• Problem details: Lines with the word "charge" in them must be copied from the records below.

• Collection entries:
[Start of Attachment]

Ru 5.872 7.456 8.401
Ru 1.257 9.539 8.401
Ru 7.607 9.539 8.401
Ru 2.993 11.621 8.401
Ru 9.343 11.621 8.401
Ru 9.024 1.296 10.141
Ru 10.762 3.398 10.142
Ru -0.203 5.476 10.116
Ru 6.124 5.482 10.121
Ru 1.53 7.542 10.141
Ru 3.268 9.644 10.142
Ru -1.37 11.728 10.121
Ru 5.004 11.722 10.116
Ru 2.682 1.301 10.185
Ru 4.409 3.375 10.156
Ru 7.889 7.548 10.185
Ru 9.616 9.621 10.156
Ru 5.29 0.906 10.468
Ru 11.611 0.889 10.484
Ru 0.658 2.947 10.469
Ru 7.007 3.002 10.497
Ru 2.381 5.045 10.485
Ru 8.715 5.073 10.497
Ru 4.118 7.136 10.484
Ru 10.496 7.153 10.468
Ru -0.487 9.249 10.497
Ru 5.865 9.193 10.469
Ru 1.221 11.319 10.497
Ru 7.588 11.291 10.485
Ru 0.977 0.926 12.136
Ru 7.369 0.957 12.121
Ru 9.073 3.034 12.121
Ru 4.446 5.096 12.119
Ru 10.831 5.106 12.11
Ru -0.125 7.204 12.121
Ru 6.183 7.173 12.136
Ru 1.58 9.28 12.121
Ru 9.652 11.342 12.119
Ru 3.338 11.353 12.11
Ru 2.683 3.046 12.167
Ru 7.889 9.292 12.166
Ru 5.299 2.645 12.432
Ru 11.655 2.677 12.388
Ru 4.161 8.924 12.388
Ru 10.506 8.892 12.432
Ru 0.66 4.732 12.539
Ru 5.867 10.979 12.539
Ru 3.631 0.564 12.599
Ru 10.011 0.558 12.584
Ru 7.024 4.683 12.566
Ru 2.518 6.804 12.585
Ru 8.837 6.811 12.599
Ru -0.47 10.93 12.566
H 0.964 0.746 14.147
C 8.647 1.776 14.053
H 2.583 3.373 14.129
C 6.042 5.864 14.135
H 6.168 6.991 14.146
C 1.149 8.022 14.052
H 7.786 9.617 14.13
C -1.449 12.111 14.136
C 4.965 1.099 14.246
H 8.635 2.878 14.227
C 1.481 3.659 14.167
C 10.169 7.347 14.247
H 1.136 9.124 14.224
C 6.684 9.905 14.168
H 5.77 0.356 14.336
H 7.635 1.381 14.281
H 10.975 6.604 14.339
H 0.138 7.626 14.279
H 5.302 2.128 14.538
H 5.053 5.597 14.524
C 8.505 5.592 14.498
H 10.505 8.377 14.539
C 1.014 11.838 14.498
H 10.261 11.844 14.525
H 0.875 2.862 14.601
H 9.31 4.85 14.627
C 1.221 5.011 14.616
C 2.375 5.928 14.632
H 6.077 9.109 14.602
H 1.818 11.096 14.626
C 6.426 11.257 14.616
C 7.582 12.172 14.631
C 3.653 0.728 14.744
C 9.794 1.1 14.653
C 7.145 5.074 14.675
C 8.857 6.976 14.744
C 2.297 7.349 14.653
C -0.347 11.321 14.676
H 11.046 2.854 14.801
H 3.548 9.104 14.799
H 3.298 5.498 15.045
H 8.505 11.739 15.041
C 10.826 1.926 15.369
C 3.327 8.177 15.369
H 11.761 1.368 15.52
H -0.724 4.614 15.517
H 4.262 7.621 15.523
H 4.48 10.864 15.515
H 5.848 3.695 15.732
C 0.18 5.21 15.701
H -1.643 9.942 15.733
C 5.385 11.458 15.701
H 7.375 0.019 15.806
H 3.266 2.579 15.827
C 6.851 4.138 15.822
H -0.118 6.263 15.806
H 8.467 8.825 15.829
C -0.641 10.385 15.823
H 1.907 1.422 15.887
C 3 1.513 15.854
H 7.585 3.324 15.912
H 7.108 7.668 15.885
C 8.202 7.759 15.853
H 0.094 9.572 15.913
H 10.452 2.238 16.363
H 2.95 8.492 16.361
H 0.604 4.901 16.677
H 5.807 11.148 16.676
H 3.386 1.108 16.808
H 6.878 4.706 16.772
H 8.585 7.353 16.808
H -0.614 10.954 16.773

A slab (C28H44Ru96), relaxed in rev-vdW-DF2 with the first 48 atoms held:
168
Lattice="12.7002 0 0 -2.2867 12.4927 0 0 0 27.5" pbc="T T F"
Ru -0.196 1.928 6
Ru 6.154 1.928 6
Ru 1.54 4.01 6
Ru 7.89 4.01 6
Ru 3.275 6.092 6
Ru 9.625 6.092 6
Ru -1.339 8.174 6
Ru 5.011 8.174 6
Ru 0.396 10.256 6
Ru 6.746 10.256 6
Ru 2.132 12.338 6
Ru 8.482 12.338 6
Ru 2.401 1.528 6.343
Ru 8.751 1.528 6.343
Ru 4.136 3.61 6.343
Ru 10.486 3.61 6.343
Ru -0.478 5.692 6.343
Ru 5.872 5.692 6.343
Ru 1.257 7.774 6.343
Ru 7.607 7.774 6.343
Ru 2.993 9.856 6.343
Ru 9.343 9.856 6.343
Ru -1.622 11.938 6.343
Ru 4.728 11.938 6.343
Ru 4.419 1.61 8.058
Ru 10.769 1.61 8.058
Ru -0.196 3.692 8.058
Ru 6.154 3.692 8.058
Ru 1.54 5.774 8.058
Ru 7.89 5.774 8.058
Ru 3.275 7.856 8.058
Ru 9.625 7.856 8.058
Ru -1.339 9.939 8.058
Ru 5.011 9.939 8.058
Ru 0.396 12.021 8.058
Ru 6.746 12.021 8.058
Ru 0.665 1.21 8.401
Ru 7.015 1.21 8.401
Ru 2.401 3.292 8.401
Ru 8.751 3.292 8.401
Ru 4.136 5.374 8.401
Ru 10.486 5.374 8.401
Ru -0.478 7.456 8.401
Ru 5.872 7.456 8.401
Ru 1.257 9.539 8.401
Ru 7.607 9.539 8.401
Ru 2.993 11.621 8.401
Ru 9.343 11.621 8.401
Ru 9.023 1.296 10.14
Ru 10.761 3.398 10.141
Ru -0.203 5.476 10.116
Ru 6.124 5.482 10.121
Ru 1.53 7.543 10.14
Ru 3.268 9.645 10.141
Ru -1.37 11.728 10.121
Ru 5.004 11.723 10.116
Ru 2.682 1.302 10.185
Ru 4.409 3.375 10.156
Ru 7.888 7.548 10.185
Ru 9.616 9.622 10.156
Ru 5.29 0.907 10.468
Ru 11.612 0.89 10.484
Ru 0.658 2.948 10.468
Ru 7.006 3.003 10.496
Ru 2.381 5.045 10.486
Ru 8.715 5.073 10.497
Ru 4.118 7.136 10.484
Ru 10.497 7.153 10.468
Ru -0.487 9.249 10.496
Ru 5.865 9.194 10.468
Ru 1.221 11.319 10.497
Ru 7.588 11.292 10.486
Ru 0.976 0.927 12.136
Ru 7.369 0.957 12.12
Ru 9.073 3.035 12.12
Ru 4.446 5.096 12.119
Ru 10.831 5.106 12.11
Ru -0.125 7.204 12.12
Ru 6.183 7.173 12.136
Ru 1.58 9.281 12.12
Ru 9.652 11.342 12.119
Ru 3.338 11.353 12.11
Ru 2.683 3.046 12.167
Ru 7.889 9.292 12.167
Ru 5.299 2.645 12.432
Ru 11.654 2.678 12.387
Ru 4.161 8.924 12.388
Ru 10.506 8.891 12.432
Ru 0.661 4.732 12.539
Ru 5.867 10.979 12.54
Ru 3.631 0.564 12.598
Ru 10.011 0.559 12.584
Ru 7.024 4.684 12.565
Ru 2.517 6.805 12.584
Ru 8.837 6.811 12.599
Ru -0.469 10.93 12.565
H 0.962 0.75 14.142
C 8.644 1.776 14.051
H 2.584 3.373 14.129
C 6.039 5.868 14.131
H 6.168 6.996 14.142
C 1.15 8.022 14.052
H 7.792 9.62 14.129
C -1.454 12.115 14.13
C 4.963 1.094 14.248
H 8.629 2.878 14.224
C 1.482 3.661 14.168
C 10.17 7.34 14.248
H 1.135 9.123 14.224
C 6.69 9.908 14.168
H 5.767 0.35 14.34
H 7.633 1.378 14.278
H 10.974 6.596 14.339
H 0.139 7.623 14.278
H 5.301 2.123 14.54
H 5.048 5.604 14.519
C 8.5 5.589 14.498
H 10.508 8.369 14.54
C 1.007 11.835 14.497
H 10.255 11.852 14.518
H 0.876 2.865 14.604
H 9.303 4.845 14.628
C 1.223 5.013 14.616
C 2.378 5.93 14.632
H 6.084 9.112 14.604
H 1.809 11.091 14.627
C 6.431 11.26 14.616
C 7.585 12.177 14.632
C 3.649 0.725 14.743
C 9.794 1.105 14.651
C 7.138 5.076 14.674
C 8.856 6.972 14.743
C 2.3 7.35 14.652
C -0.356 11.323 14.674
H 11.041 2.862 14.788
H 3.545 9.109 14.796
H 3.3 5.499 15.045
H 8.508 11.746 15.046
C 10.826 1.935 15.36
C 3.33 8.18 15.364
H 11.764 1.381 15.508
H -0.724 4.622 15.516
H 4.268 7.626 15.512
H 4.486 10.866 15.518
H 5.833 3.702 15.726
C 0.184 5.213 15.702
H -1.661 9.949 15.726
C 5.392 11.459 15.703
H 7.383 0.02 15.811
H 3.262 2.576 15.827
C 6.838 4.141 15.819
H -0.11 6.267 15.811
H 8.469 8.822 15.828
C -0.656 10.387 15.819
H 1.9 1.421 15.882
C 2.994 1.51 15.852
H 7.569 3.324 15.91
H 7.108 7.668 15.883
C 8.202 7.757 15.852
H 0.074 9.57 15.91
H 10.456 2.249 16.355
H 2.958 8.491 16.36
H 0.606 4.898 16.677
H 5.816 11.146 16.677
H 3.376 1.103 16.807
H 6.865 4.707 16.77
H 8.584 7.35 16.807
H -0.629 10.954 16.77

A slab (C35H55Ru96), relaxed in rev-vdW-DF2 with the first 48 atoms held:
186
Lattice="12.7002 0 0 -2.2867 12.4927 0 0 0 27.5" pbc="T T F"
Ru -0.196 1.928 6
Ru 6.154 1.928 6
Ru 1.54 4.01 6
Ru 7.89 4.01 6
Ru 3.275 6.092 6
Ru 9.625 6.092 6
Ru -1.339 8.174 6
Ru 5.011 8.174 6
Ru 0.396 10.256 6
Ru 6.746 10.256 6
Ru 2.132 12.338 6
Ru 8.482 12.338 6
Ru 2.401 1.528 6.343
Ru 8.751 1.528 6.343
Ru 4.136 3.61 6.343
Ru 10.486 3.61 6.343
Ru -0.478 5.692 6.343
Ru 5.872 5.692 6.343
Ru 1.257 7.774 6.343
Ru 7.607 7.774 6.343
Ru 2.993 9.856 6.343
Ru 9.343 9.856 6.343
Ru -1.622 11.938 6.343
Ru 4.728 11.938 6.343
Ru 4.419 1.61 8.058
Ru 10.769 1.61 8.058
Ru -0.196 3.692 8.058
Ru 6.154 3.692 8.058
Ru 1.54 5.774 8.058
Ru 7.89 5.774 8.058
Ru 3.275 7.856 8.058
Ru 9.625 7.856 8.058
Ru -1.339 9.939 8.058
Ru 5.011 9.939 8.058
Ru 0.396 12.021 8.058
Ru 6.746 12.021 8.058
Ru 0.665 1.21 8.401
Ru 7.015 1.21 8.401
Ru 2.401 3.292 8.401
Ru 8.751 3.292 8.401
Ru 4.136 5.374 8.401
Ru 10.486 5.374 8.401
Ru -0.478 7.456 8.401
Ru 5.872 7.456 8.401
Ru 1.257 9.539 8.401
Ru 7.607 9.539 8.401
Ru 2.993 11.621 8.401
Ru 9.343 11.621 8.401
Ru 2.681 1.3 10.137
Ru 9.013 1.304 10.145
Ru 4.392 3.388 10.131
Ru 10.757 3.373 10.147
Ru -0.212 5.475 10.112
Ru 7.848 7.567 10.116
Ru 9.611 9.651 10.126
Ru -1.341 11.716 10.116
Ru 4.988 11.697 10.118
Ru 6.127 5.502 10.155
Ru 1.526 7.56 10.171
Ru 3.249 9.634 10.168
Ru 5.296 0.92 10.475
Ru 11.645 0.9 10.456
Ru 0.661 2.988 10.474
Ru 7.007 2.99 10.479
Ru 2.385 5.08 10.498
Ru 8.755 5.058 10.452
Ru 10.429 7.132 10.491
Ru 4.107 7.179 10.536
Ru -0.503 9.194 10.486
Ru 5.88 9.231 10.515
Ru 1.24 11.305 10.489
Ru 7.596 11.323 10.492
Ru 1.038 0.943 12.107
Ru 9.056 3.044 12.132
Ru 2.701 3.055 12.142
Ru 4.422 5.118 12.146
Ru -0.186 7.212 12.125
Ru 1.545 9.259 12.15
Ru 7.931 9.296 12.144
Ru 9.713 11.338 12.105
Ru 3.271 11.39 12.124
Ru 7.305 0.975 12.213
Ru 10.753 5.085 12.185
Ru 6.209 7.228 12.229
Ru 11.716 2.645 12.42
Ru 5.279 2.657 12.37
Ru 0.647 4.715 12.396
Ru 6.976 4.722 12.436
Ru 8.749 6.724 12.411
Ru 5.874 10.993 12.399
Ru 10.009 0.511 12.548
Ru -0.456 10.969 12.512
Ru 3.666 0.598 12.649
Ru 2.347 6.726 12.62
Ru 10.481 8.876 12.577
Ru 4.149 8.988 12.691
C -0.839 5.875 13.879
C 2.202 1.761 14.045
H 4.461 5.165 13.985
H -0.55 6.987 13.975
H 4.02 7.15 14.008
H 7.998 8.878 14.039
C 11.411 1.233 14.115
H 9.241 2.8 14.131
C 5.633 5.245 14.055
H 1.18 1.327 14.158
C 9.046 1.68 14.151
C 9.09 9.219 14.178
H 1.327 9.59 14.165
C 0.245 9.87 14.201
C 4.929 12.468 14.164
C 7.645 1.343 14.32
H 11.716 2.365 14.273
H 2.124 2.849 14.288
C 9.546 6.754 14.336
C 4.985 7.615 14.316
H -0.064 5.251 14.389
C 10.517 5.653 14.365
H 5.7 11.688 14.377
H 12.224 0.599 14.476
C 5.982 6.601 14.51
C 9.974 8.147 14.613
H -0.37 9.065 14.581
C -0.032 11.223 14.605
C 1.116 12.138 14.594
H 3.953 12.227 14.587
C 10.132 0.895 14.679
C 3.277 1.059 14.749
H 5.816 2.41 14.741
C 3.56 9.515 14.732
H 9.129 10.161 14.734
H 5.833 4.469 14.803
H 8.654 6.458 14.895
C 1.902 6.734 14.915
C 4.853 8.92 14.875
H 7.321 3.317 15.04
H 1.05 7.423 14.99
H 2.679 8.933 14.985
C 6.85 2.328 15.11
H 3.486 10.541 15.089
H 2.023 11.722 15.051
H 3.287 4.241 15.248
H 2.803 7.264 15.23
H 6.879 9.683 15.291
H 10.953 3.772 15.404
H 9.233 4.276 15.432
C 10.273 4.631 15.448
H 10.646 11.105 15.435
C 5.88 9.603 15.734
C -1.074 11.538 15.66
H 1.085 0.129 15.787
H 4.268 2.702 15.839
C 6.742 6.638 15.823
H 8.262 11.593 15.843
C 10.029 0.065 15.928
C 3.951 1.663 15.949
C 1.772 5.617 15.872
H 7.324 5.718 15.975
H 7.407 7.5 15.955
H -1.075 7.728 16.002
C 10.678 8.286 15.953
H 5.533 10.606 16.005
C 3.026 4.846 16.128
H 6.811 2.038 16.177
H 10.881 9.317 16.246
H 6.701 12.37 16.215
H 4.808 1.054 16.266
H 3.863 5.548 16.282
H 1.08 2.699 16.412
H 10.424 5.12 16.429
H -0.158 6.135 16.518
C 0.644 5.395 16.608
H 5.994 6.678 16.638
H -0.739 11.151 16.642
H 10.017 7.846 16.726
H 5.976 9.046 16.68
H 10.506 0.623 16.755
H 3.215 1.637 16.775
H 2.943 4.188 17
C 0.641 3.033 17.354
C 0.366 4.335 17.575
H 0.413 2.268 18.101
H 11.452 5.343 18.597
C -0.331 4.779 18.837
H 0.309 5.463 19.418
H -0.606 3.928 19.474

Ti -3.857 -4.72 10.796
Bi 0.001 -4.721 10.785
Ti -7.552 -0.945 10.78
Ti -3.782 -0.943 10.78
Ti 0 -0.878 10.768
Ti -3.754 2.837 10.776
Ti -0.001 2.833 10.768
Ti -0.001 6.544 10.768
O -9.442 -8.477 11.186
O -5.667 -8.499 11.192
O -9.454 -4.721 11.179
O -5.705 -4.721 11.207
O -9.442 -0.965 11.186
O -5.668 -0.944 11.191
O -1.893 -0.923 11.186
O -1.881 2.832 11.179
O -9.292 -12.277 11.321
O -2.042 -4.722 11.32
O -7.553 -8.513 12.768
O -7.583 -4.72 12.772
O -3.846 -4.721 12.834
O -3.78 -0.96 12.767
O -0.001 -0.966 12.758
O -7.554 -0.927 12.767
O -0.001 2.834 12.759
O -0.001 -4.721 12.979
Ti -9.442 -8.5 13.17
Ti -9.453 -4.718 13.176
Ti -5.703 -4.721 13.212
Ti -1.892 -0.951 13.169
Ti -5.667 -0.943 13.179
Ti -1.881 2.831 13.176
Ti -1.957 -4.724 13.276
O -9.408 -10.379 13.602
O -9.442 -6.612 13.568
O -5.702 -6.616 13.594
O -9.442 -2.826 13.569
O -5.701 -2.826 13.594
O -1.925 -2.827 13.603
O -1.892 0.938 13.569
O -9.435 -8.491 15.164
O -9.448 -4.717 15.157
O -5.671 -4.72 15.183
O -5.668 -0.943 15.171
O -1.903 -0.943 15.164
Ti -9.425 -6.606 15.552
Ti -5.67 -2.826 15.574
Ti -1.905 -2.818 15.584
Ti -1.91 0.939 15.553
O -0.002 0.916 15.911
O -7.552 -6.604 15.974
O -7.55 -2.838 15.974
O -3.791 -2.814 15.983
O -9.436 -6.638 17.531
O -5.674 -2.837 17.567
Ti -0.001 0.887 17.858
Ti -3.787 -2.828 17.971
O -7.575 -4.724 18.383

A periodic cell (BiO48Ti23, charge +1), relaxed in HSE06:
72
Lattice="0 0 9.58 -7.5551 7.5551 0 -9.4438 -1.8888 4.79" pbc="T T T"
Ti -3.845 2.844 1.179
Ti -7.545 6.544 1.217
O -5.68 2.835 1.615
O -9.445 6.607 1.617
O -3.813 2.837 3.2
O -7.562 2.851 3.16
O -11.335 6.623 3.174
O -7.552 6.633 3.167
Ti -9.46 2.926 3.505
Ti -5.658 -0.953 3.595
Ti -5.693 2.837 3.612
Ti -9.45 6.636 3.575
O -9.441 0.945 3.93
O -5.684 0.941 4.017
O -1.917 0.953 4.024
O -13.215 4.72 4.01
O -5.684 4.724 4.012
O -9.443 4.757 3.983
O -9.438 -1.037 5.502
O -9.455 2.925 5.501
O -5.655 -0.948 5.566
O -13.242 2.838 5.567
O -5.66 2.834 5.567
O -9.441 6.624 5.569
Bi -9.442 0.942 5.989
Ti -5.599 0.934 5.971
Ti -1.882 0.953 5.991
Ti -13.221 4.722 5.988
Ti -5.673 4.714 5.987
Ti -9.453 4.79 6.006
O -3.765 0.949 6.405
O -15.106 4.706 6.41
O -11.337 4.749 6.41
O -7.555 4.736 6.407
O -11.424 0.946 6.474
O -7.463 0.946 6.472
O -9.441 0.941 8.047
O -5.628 0.934 7.988
O -1.879 0.919 7.952
O -13.22 4.714 7.966
O -9.445 4.687 7.956
O -5.662 4.697 7.964
Ti -3.755 0.938 8.402
Ti -15.101 4.713 8.38
Ti -11.341 4.73 8.381
Ti -7.55 4.694 8.363
Ti -7.467 0.93 8.468
Ti -11.426 0.954 8.468
O -7.51 -0.956 8.814
O -11.361 2.842 8.814
O -7.519 2.823 8.813
O -3.747 2.835 8.809
O -11.303 6.607 8.801
O -7.549 6.572 8.772
O -7.551 0.937 10.388
O -3.797 0.944 10.357
O -11.351 0.952 10.391
O -15.109 4.712 10.364
O -11.348 4.733 10.363
O -7.564 4.711 10.36
Ti -7.515 -0.985 10.778
Ti -7.561 2.826 10.778
Ti -11.37 2.872 10.775
Ti -11.325 6.618 10.778
O -9.435 -0.955 11.167
O -5.657 -0.943 11.192
O -13.232 2.845 11.192
O -9.453 2.857 11.164
O -7.543 -0.986 12.742
O -11.343 2.862 12.741
Ti -9.43 -1.042 13.088
Ti -13.231 2.841 13.175

A periodic cell (BiO48Ti23, net moment 1 μB), relaxed in HSE06:
72
Lattice="0 0 9.58 -7.5551 7.5551 0 -9.4438 -1.8888 4.79" pbc="T T T"
Ti -3.848 2.848 1.213
Ti -7.546 6.544 1.182
O -5.689 2.836 1.629
O -9.446 6.605 1.605
O -3.845 2.834 3.245
O -7.57 2.865 3.158
O -11.333 6.644 3.17
O -7.544 6.662 3.152
Ti -9.452 2.893 3.498
Ti -5.653 -0.949 3.598
Ti -5.687 2.826 3.621
Ti -9.436 6.63 3.565
O -9.442 0.939 3.809
O -9.442 4.789 3.938
O -5.713 0.934 4.032
O -1.926 0.96 4.025
O -13.215 4.717 4.012
O -5.702 4.723 4.014
O -9.436 -1.09 5.436
O -9.462 2.983 5.441
O -5.647 -0.948 5.572
O -13.252 2.843 5.57
O -5.662 2.834 5.58
O -9.447 6.632 5.556
Bi -9.444 0.946 5.988
Ti -5.601 0.934 6.005
Ti -1.883 0.957 5.986
Ti -13.223 4.724 5.986
Ti -5.674 4.718 5.986
Ti -9.458 4.793 5.972
O -3.762 0.951 6.418
O -15.107 4.701 6.405
O -7.56 4.738 6.395
O -11.342 4.754 6.406
O -7.411 0.934 6.538
O -11.483 0.963 6.535
O -1.867 0.903 7.945
O -9.448 4.659 7.941
O -5.591 0.937 8.034
O -13.217 4.714 7.962
O -5.659 4.676 7.959
O -9.438 0.942 8.169
Ti -3.754 0.944 8.413
Ti -15.105 4.709 8.38
Ti -11.332 4.729 8.381
Ti -7.557 4.696 8.354
Ti -7.494 0.93 8.482
Ti -11.393 0.951 8.478
O -7.549 6.536 8.728
O -7.494 -0.966 8.82
O -11.378 2.847 8.819
O -7.509 2.811 8.819
O -3.718 2.838 8.824
O -11.285 6.603 8.804
O -7.561 4.706 10.347
O -7.532 0.935 10.422
O -3.793 0.949 10.371
O -11.367 0.96 10.42
O -15.102 4.711 10.363
O -11.353 4.739 10.364
Ti -7.52 -0.98 10.778
Ti -7.566 2.826 10.778
Ti -11.373 2.873 10.777
Ti -11.329 6.619 10.777
O -9.434 -0.97 11.132
O -9.461 2.868 11.136
O -5.655 -0.949 11.194
O -13.24 2.85 11.191
O -7.533 -1.003 12.736
O -11.346 2.878 12.736
Ti -9.43 -1.012 13.071
Ti -13.229 2.832 13.174

A periodic cell (BiO48Ti23, charge -1), relaxed in HSE06:
72
Lattice="0 0 9.58 -7.5551 7.5551 0 -9.4438 -1.8888 4.79" pbc="T T T"
Ti -7.54 6.539 1.145
Ti -3.847 2.849 1.249
O -5.691 2.836 1.643
O -9.438 6.599 1.588
O -7.538 6.687 3.137
O -7.585 2.877 3.154
O -11.34 6.667 3.167
O -3.883 2.826 3.297
Ti -9.455 2.854 3.482
Ti -9.426 6.628 3.546
Ti -5.652 -0.939 3.6
Ti -5.69 2.814 3.639
O -9.442 0.944 3.694
O -9.443 4.829 3.891
O -5.742 0.928 4.048
O -1.927 0.976 4.027
O -13.217 4.721 4.012
O -5.718 4.729 4.018
O -9.446 -1.142 5.376
O -9.473 3.03 5.376
O -9.454 6.638 5.541
O -5.632 -0.952 5.577
O -13.265 2.844 5.577
O -5.673 2.826 5.598
Ti -9.459 4.793 5.935
Bi -9.445 0.943 5.989
Ti -5.594 0.93 6.044
Ti -1.878 0.956 5.986
Ti -13.222 4.723 5.985
Ti -5.672 4.717 5.986
O -3.75 0.947 6.431
O -15.103 4.707 6.397
O -7.562 4.732 6.377
O -11.341 4.754 6.398
O -7.357 0.896 6.601
O -11.53 0.999 6.597
O -1.857 0.892 7.939
O -9.458 4.64 7.926
O -13.221 4.715 7.96
O -5.657 4.655 7.954
O -5.553 0.95 8.082
O -9.439 0.941 8.285
Ti -7.568 4.697 8.334
Ti -3.756 0.957 8.43
Ti -15.112 4.71 8.377
Ti -11.328 4.733 8.376
Ti -7.539 0.931 8.493
Ti -11.365 0.954 8.491
O -7.542 6.501 8.681
O -7.483 -0.97 8.828
O -7.506 2.802 8.821
O -3.691 2.849 8.842
O -11.389 2.858 8.826
O -11.272 6.602 8.809
O -7.549 4.695 10.332
O -11.386 0.962 10.45
O -3.778 0.952 10.389
O -15.093 4.702 10.362
O -11.361 4.742 10.362
O -7.509 0.927 10.453
Ti -7.519 -0.978 10.78
Ti -7.565 2.823 10.777
Ti -11.368 2.87 10.777
Ti -11.326 6.617 10.779
O -9.426 -0.991 11.102
O -9.461 2.887 11.103
O -5.646 -0.957 11.195
O -13.242 2.853 11.192
O -7.531 -1.011 12.734
O -11.356 2.892 12.73
Ti -9.434 -0.977 13.063
Ti -13.234 2.828 13.178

[End of Attachment]

• Solution for this task:
A periodic cell (BiO48Ti23, charge +1), relaxed in HSE06:
A periodic cell (BiO48Ti23, charge -1), relaxed in HSE06:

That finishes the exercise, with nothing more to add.